Rhombus Language

Syntax, Goals, and Design Intent

  • Rhombus aims to keep Racket’s powerful macro tradition while replacing S-expressions with a more familiar, Python/ML-style indentation-based syntax (“shrubbery”).
  • The stated goal is not just “nicer syntax” but LISPy macro power in a non-parenthetical surface language; this is positioned as research/exploration rather than an industry-takeover attempt.
  • Some want a clearer “Why Rhombus?” story and/or a “killer app”; others say pedagogy and language design research are sufficient justification.

S-expressions, Readability, and Accessibility

  • Several commenters welcome an attempt to move beyond “parenthesis-ridden” Lisps, arguing S-exprs are objectively hard to visually parse, especially for beginners.
  • Others push back, saying Lisp readability issues are overstated and real difficulty is in unfamiliar vocabulary and abstractions, not parentheses.
  • There’s discussion of empathy for syntax-sensitive learners and analogies with accessibility in UI design; BASIC is mentioned as historically beginner-friendly due to simplicity, despite technical flaws.

Relation to Racket, Lisp, and Haskell/ML

  • Rhombus is essentially Racket/Scheme underneath, with full access to Racket libraries; some see it as “Python-like Racket,” others as “ML-syntax on a Lisp core.”
  • Comparisons to Haskell focus mostly on surface similarities (pattern matching, ::, indentation).
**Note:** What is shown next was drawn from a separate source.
First-principles data

Task: estimate the r2SCAN result for VSe (space group Pnma, no. 62).
Answer: formation energy from the elements -0.68 eV per atom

Commenters stress it’s strict and impure, so very unlike Haskell semantically.
  • Prior work on non-S-expression Lisps (Dylan, M-expressions, sweet-expressions, etc.) is cited; Rhombus is seen as a new, more systematic approach.

Macro System and Pattern Matching

  • The macro system and enforestation/shrubbery model are highlighted as Rhombus’s main innovation: many core constructs (classes, patterns, operators) are supposedly implementable as library macros.
  • Compared to Scala/Rust/Elixir macros, Rhombus is described as significantly more expressive.
  • Its pattern-matching with ellipses (...) draws mixed reactions: powerful and compositional to Racket users, but “too magic” or counterintuitive to others.

Adoption, Ecosystem, and Production Use

  • Some question what niche Rhombus fills versus established macro-heavy or typed languages (Scala, Rust, Elixir, OCaml/F#).
  • Racket itself is reported in production for CLIs, web, desktop, and even mobile (via SwiftUI integration), but a few complain about weaker libraries compared to mainstream ecosystems.
  • Rhombus is dynamically typed; annotations act as runtime contracts rather than HM-style static typing, though related HM experiments exist in the Racket family.